The question is as follows:
Design a simple digital filter of the form $$y[n] = a_0 x[n] + a_1 x[n-1] + a_2 x[n-2]$$ to remove a narrowband disturbance with frequency $f_0 = 70 \,\rm{Hz}$. Let $f_s = 280 \, \rm{Hz}$ be the sampling frequency.
a) Determine the desired zeros and poles of the filter.
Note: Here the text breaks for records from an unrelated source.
Relaxed point defects in IrPS (P213)

Each is one defect in a periodic cell, named by the atoms that it adds and removes. Nearby atoms may have rearranged, and its site needn't be the most stable one. Unless it was free, the lattice is the bulk crystal's, which may come from another functional.

One interstitial Ir atom (Ir17P16S16, charge -2, atomic moments summing to 0.7 μB), loosely relaxed in r2SCAN:
49
Lattice="5.6674 -5.6674 -5.6674 5.6674 5.6674 -5.6674 5.6674 -5.6674 5.6674" pbc="T T T"
P 9.136 -2.138 -7.979
P 7.841 0.639 -6.359
S 11.988 -2.173 -6.332
S 6.299 3.492 -6.293
Ir 8.453 -2.576 -5.894
Ir 11.475 -5.606 -5.685
Ir 14.211 -2.884 -5.698
Ir 5.688 0.047 -5.658
Ir 8.502 2.728 -5.733
P 10.718 -3.416 -5.056
S 9.126 -0.565 -5.072
Ir 8.993 -4.799 -4.79
P 6.325 -6.316 -3.468
P 12.007 -6.305 -3.492
S 7.838 -3.377 -3.486
S 13.538 -3.428 -3.454
P 6.283 -0.615 -3.484
S 7.864 2.168 -3.456
Ir 5.615 -2.773 -2.886
Ir 11.31 -2.757 -2.886
Ir 5.619 2.875 -2.9
Ir 14.138 -5.671 -2.849
Ir 8.465 -0.02 -2.825
Ir 8.44 -5.828 -2.568
P 9.142 -7.931 -2.151
S 5.048 -5.029 -2.237
S 10.707 -5.04 -2.208
P 3.447 -2.167 -2.187
P 9.137 -2.169 -2.218
S 5.048 0.633 -2.221
S 10.696 0.636 -2.233
P 2.033 0.855 -0.86
S 11.901 -7.804 -0.659
P 7.907 0.64 -0.652
P 7.869 -5.026 -0.581
S 6.292 -2.199 -0.641
Ir 8.539 -2.851 -0.052
Ir 11.34 -11.264 -0.008
Ir 5.71 -5.62 0.02
P 10.693 -9.123 0.625
S 9.128 -6.292 0.647
P 5.049 -3.52 0.615
P 10.705 -3.45 0.608
S 9.141 -0.615 0.584
S 3.782 -1.186 0.977
S 7.879 -3.441 2.141
P 6.295 -6.289 2.176
Ir 8.449 -5.679 2.828
Ir 5.648 -2.823 2.807

One interstitial P atom (Ir16P17S16, charge +1), loosely relaxed in r2SCAN:
49
Lattice="5.6674 -5.6674 -5.6674 5.6674 5.6674 -5.6674 5.6674 -5.6674 5.6674" pbc="T T T"
P 11.926 -0.694 -9.132
Ir 11.285 -2.793 -8.518
Ir 8.463 -0.014 -8.459
P 9.132 -2.178 -7.888
S 10.702 0.624 -7.88
S 11.955 -2.183 -6.277
P 7.87 0.673 -6.304
S 6.305 3.471 -6.275
P 13.526 -4.981 -6.246
Ir 5.675 -5.65 -5.661
Ir 8.528 -2.845 -5.738
Ir 11.362 -5.612 -5.621
Ir 5.71 0.055 -5.633
S 9.217 -0.511 -5.102
S 14.782 -6.273 -5.017
P 10.703 -3.449 -5.021
P 5.045 2.204 -5.019
S 7.484 -4.074 -3.768
P 7.892 -2.123 -3.552
P 11.959 -6.281 -3.456
P 6.28 -0.562 -3.453
S 13.543 -3.445 -3.439
S 7.868 2.26 -3.449
Ir 11.312 -8.456 -2.863
Ir 11.326 -2.771 -2.859
Ir 8.496 -5.772 -2.761
Ir 5.58 -2.786 -2.848
Ir 2.807 -0.015 -2.798
Ir 8.502 0.145 -2.707
P 9.156 -7.885 -2.163
S 10.711 -5.019 -2.201
P 3.436 -2.172 -2.18
S 5.001 0.678 -2.168
P 9.291 -2.026 -2.023
P 2.189 0.627 -0.67
S 11.939 -7.854 -0.634
P 7.908 -5.013 -0.622
S 6.297 -2.178 -0.611
Ir 8.524 -8.517 -0.004
Ir 5.734 -5.598 0.012
Ir 8.548 -2.853 0.001
Ir 2.869 -2.844 -0.023
P 10.657 -9.139 0.618
S 9.14 -6.278 0.634
P 5.056 -3.444 0.63
S 3.465 -0.633 0.619
P 6.318 -6.28 2.191
S 7.878 -3.452 2.217
S 5.088 -4.991 3.455

One interstitial P atom (Ir16P17S16, charge +3), loosely relaxed in r2SCAN:
49
Lattice="5.6674 -5.6674 -5.6674 5.6674 5.6674 -5.6674 5.6674 -5.6674 5.6674" pbc="T T T"
P 11.956 -0.701 -9.105
Ir 11.317 -2.822 -8.482
Ir 8.494 -0.017 -8.439
P 9.152 -2.178 -7.851
S 6.286 -2.195 -6.281
S 11.979 -2.199 -6.251
P 7.874 0.675 -6.301
P 13.558 -5.013 -6.248
S 6.351 3.463 -6.234
Ir 5.698 -5.658 -5.633
Ir 11.391 -5.626 -5.606
Ir 8.535 -2.819 -5.639
Ir 5.71 0.051 -5.63
S 9.206 -0.532 -5.097
S 14.815 -6.279 -4.991
P 10.745 -3.455 -4.985
P 5.073 2.198 -4.989
S 7.52 -4.082 -3.808
P 6.198 -0.529 -3.475
P 11.992 -6.304 -3.442
S 13.596 -3.463 -3.434
P 7.974 -2.15 -3.371
S 7.9 2.232 -3.434
Ir 5.672 -2.776 -2.861
Ir 11.341 -8.478 -2.846
Ir 11.394 -2.789 -2.829
Ir 2.836 -0.024 -2.782
Ir 8.512 0.027 -2.781
Ir 8.525 -5.76 -2.749
P 9.177 -7.902 -2.158
S 5.065 -5.044 -2.186
S 10.747 -5.043 -2.192
P 3.476 -2.182 -2.167
S 5.049 0.664 -2.139
P 9.413 -2.103 -1.935
P 7.922 -5.011 -0.6
S 6.332 -2.187 -0.579
P 2.213 0.609 -0.65
Ir 8.549 -8.532 -0.007
Ir 5.753 -5.619 0.044
Ir 2.905 -2.862 -0.001
Ir 8.582 -2.848 0.052
P 10.682 -9.144 0.617
S 9.142 -6.289 0.639
S 3.503 -0.648 0.636
P 5.086 -3.463 0.651
P 6.342 -6.299 2.211
S 7.905 -3.464 2.253
S 5.087 -5.019 3.478

One interstitial P atom (Ir16P17S16, charge +5), loosely relaxed in r2SCAN:
49
Lattice="5.6674 -5.6674 -5.6674 5.6674 5.6674 -5.6674 5.6674 -5.6674 5.6674" pbc="T T T"
P 11.953 -0.676 -9.156
Ir 8.488 -0.038 -8.457
P 9.152 -2.195 -7.887
S 10.722 0.612 -7.905
P 13.505 -4.975 -6.26
S 6.314 -2.216 -6.312
S 11.981 -2.207 -6.31
P 7.896 0.613 -6.29
S 6.411 3.378 -6.23
Ir 8.535 -2.882 -5.73
Ir 5.703 0.026 -5.662
Ir 11.355 -5.612 -5.62
S 9.139 -0.67 -5.053
S 14.73 -6.246 -4.992
P 10.739 -3.444 -5.03
P 5.069 2.148 -5.009
S 7.902 -3.641 -3.641
P 11.968 -6.281 -3.45
S 13.596 -3.491 -3.481
P 6.19 -0.586 -3.513
S 7.902 2.178 -3.455
Ir 5.648 -2.82 -2.883
Ir 11.441 -2.792 -2.866
Ir 5.643 2.843 -2.872
Ir 8.473 -5.723 -2.833
Ir 8.457 -0.081 -2.751
P 9.158 -7.871 -2.204
S 10.724 -5.028 -2.222
P 3.445 -2.199 -2.208
P 7.806 -2.186 -2.201
S 5.04 0.65 -2.191
P 9.94 -1.652 -1.642
P 7.882 -5.061 -0.657
P 2.216 0.602 -0.676
S 6.169 -2.155 -0.512
Ir 8.524 -2.822 -0.06
Ir 11.302 -0.071 -0.073
Ir 8.554 -8.524 -0.045
Ir 5.721 -5.656 0.01
Ir 2.917 -2.897 -0.02
P 10.71 -9.16 0.57
S 9.139 -6.296 0.592
S 3.46 -0.65 0.612
P 5.023 -3.558 0.67
P 6.383 -6.315 2.128
S 7.91 -3.47 2.19
Ir 8.494 -5.702 2.832
Ir 5.654 -2.801 2.783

So in order to find the zeroes and poles; First I find the transfer function:
$$ H(z) = K \frac{(z-z_1)(z-z_2)}{(z-p_1)(z-p_2)} $$
However, since we want to remove the disturbance, we must have $H(e^{i\omega_0})$ such that $ \omega_0 = 2 \pi \left( \frac{f_0}{f_s} \right) = \frac{\pi}{2}$. This means that we have $z_1 = i$ and $z_2 = -i$. I assume I've worked out the zeroes correctly. However, I'm not sure how to calculate the poles. Any guidance would be appreciated.
EDIT: Follow up question:
What would be the process in calculating the transform function for the filter. Where
$$y[n] = a_0x[n] + a_1x[n-1] + a_2x[n-2]+b_1y[n-1]+b_2y[n-2]$$
Since this is a FIR filter, there is no pole. The Z-transform writes $$ Y(z)= b_0 X(z)+b_1 z^{-1}X(z)+b_2 z^{-2}X(z) $$
The transfer function is $$ H(z)= \frac{Y(z)}{X(z)} = b_0(1-z_1z^{-1})(1-z_1^*z^{-1}) $$ So $z_1=\rho e^{i2\pi f_N/f_s}$ with $f_N=70$ Hz, $f_s=280$ Hz from which $b_2=b_0\rho^2,b_1=-2b_0\rho \cos(2\pi f_N/f_s)$.
The gain is set to unity if $b_0=1/|1-z_1|^2$.